We come here to pray. Whatever our circumstances, we pray for others as well as ourselves. Whether we speak fervently, whether we’re saying the words by rote, whether we feel them or not, together we are praying and God is listening. And how is it that we are able to do that?

It’s not because we are amazing or extra-good Christians, although some of you undoubtedly are. Praying outward while struggling inward is a gift from God. “We do not proclaim ourselves; we proclaim Jesus Christ as Lord.”

Paul talks about carrying the death of Jesus within us.  Being willing to face our challenges and make sacrifices for what we believe in, just like Jesus did. 

I’d imagine we all have days when it feels like cracks keep spreading across our lives, cheap clay jars about to shatter. Maybe in today’s world it’s the cracks across the face of our phones. But even or maybe especially when we feel that broken, God can transform our struggles into something beautiful.  Our cracks can become openings for God's light to shine through, a beacon of hope for ourselves and others.

It’s our own cracks that create empathy for the people struggling around us, the ability to imagine the cracks in the lives of others. But it's the light of Christ shining through those cracks that gives us the will and the words to pray for them.

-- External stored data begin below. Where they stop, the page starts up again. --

Si 8.955 9.035 11.722
O 4.445 9.919 11.748
O 2.55 5.365 11.841
O 4.45 7.045 11.984
O 10.458 9.428 12.031
Si 4.155 5.427 12.109
O 8.058 10.4 12.075
O 2.064 0.4 12.23
Si 3.622 0.846 12.246
Si 8.725 1.416 12.245
Si 7.103 7.113 12.373
O 8.663 7.637 12.427
O 7.456 2.261 12.735
O 6.365 8.436 12.934
O 6.96 5.765 13.215
Sc 6.157 10.351 13.22
O 9.841 1.284 13.411
O 4.5 1.17 13.538
O 4.201 4.671 13.546
Hf 7.801 4.046 13.69
O 9.773 4.143 13.834
O 1.682 3.681 13.964
B 10.012 0.388 14.461
B 0.379 3.615 14.452
O 9.266 9.738 14.479
Si 2.974 4.442 14.658
O 0.215 7.881 14.953
O 6.332 0.096 15.141
O 6.798 3.44 15.126
O 2.407 5.851 15.147
B 9.56 8.521 15.126
O 0.356 0.652 15.479
Sc 5.43 2.154 15.551
O 0.192 3.02 15.665
O 3.656 3.548 15.889
O 8.545 8.021 15.928
O 5.633 7.441 16.11
B 0.593 1.821 16.19
Hf 1.437 7.116 16.348
Hf 6.686 8.998 16.353
O 2.909 8.296 16.722
O 1.164 1.75 17.395
O 5.957 2.193 17.352
O 0.128 6.035 17.603
Hf 4.342 7.344 17.637
O 0.313 8.665 17.649
O 5.132 5.354 17.812
O 2.693 5.847 17.841
O 5.233 9.335 17.774
Hf 3.59 3.984 18.028
Hf 9.151 7.438 18.005
O 7.707 8.875 18.18
O 9.216 2.433 18.349
O 3.76 1.961 18.517
O 7.844 6.122 18.585
B 3.482 0.846 19.206
Hf 0.524 2.092 19.237
B 8.786 3.394 19.172
O 1.905 3.866 19.23
Hf 6.014 2.096 19.29
O 2.263 0.321 19.388
Hf 6.268 5.465 19.443
Hf 1.156 5.811 19.371
Hf 1.008 9.175 19.435
O 7.454 3.646 19.474
Hf 6.272 9.383 19.479
O 7.176 0.583 19.626
O 5.274 7.364 19.644
O 2.164 7.532 19.646
O 4.828 3.889 19.845
O 4.62 0.345 19.889
O 10.242 0.328 19.903
O 9.853 3.986 19.892
O 10.036 7.451 19.868
O 0.721 2.146 21.538
O 5.974 2.147 21.544
O 0.725 5.642 21.537
O 5.974 5.648 21.545
O 0.723 9.143 21.538
O 5.977 9.143 21.543
O 3.449 2.149 21.741
O 8.695 2.147 21.732
O 3.447 5.65 21.739
O 8.697 5.65 21.732
O 8.698 9.147 21.733
O 3.446 9.151 21.74
Hf 4.563 0.399 22.032
Hf 9.812 0.399 22.02
Hf 4.563 3.901 22.029
Hf 9.811 3.898 22.018
Hf 4.561 7.401 22.031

Friday was the Feast of the Visitation. After the angel Gabriel had announced to Mary that she was to become the mother of God, Mary went from Galilee to Judea to visit her kinswoman Elizabeth, pregnant with John the Baptist. During that visit Mary proclaimed the Magnificat, a song proclaiming God’s glory in transforming the world through the Messiah. The proud will be brought low, the humble will be lifted up, the hungry will be fed, and the rich will go without.

So often we see images of Mary as radiant with the joy of becoming the God-bearer. I can’t imagine that was all she felt during her pregnancy. In addition to the joy of being chosen, I expect there was shock, followed by fear, confusion, and anxiety. She faced the same challenges of all pregnancies, adjusting to a body changing over the months, the physical tiredness and awkwardness, accompanied by psychological and emotional ups and downs. So I imagine the relief of finally being able to share those feelings with Elizabeth, facing challenges of her own.

Perhaps it was confusion of feelings around what could have felt a mixed blessing that gave her the words to pray. She wasn’t carrying the death of Jesus, not yet, but she was carrying Jesus himself. And maybe that gave her a deep connection to the lowly, the hungry, and the poor which burst out in a hymn of justice for them.

Looking back, my colleague’s identification of my prayers for others as a witness wasn’t really about me. It was more about Jesus at the heart of our prayers as the witness to God’s love, carried by all of us in our love of God and love for our neighbors. We are not so cracked that we can’t carry Jesus. Never so broken we can’t show his light to the world. AMEN.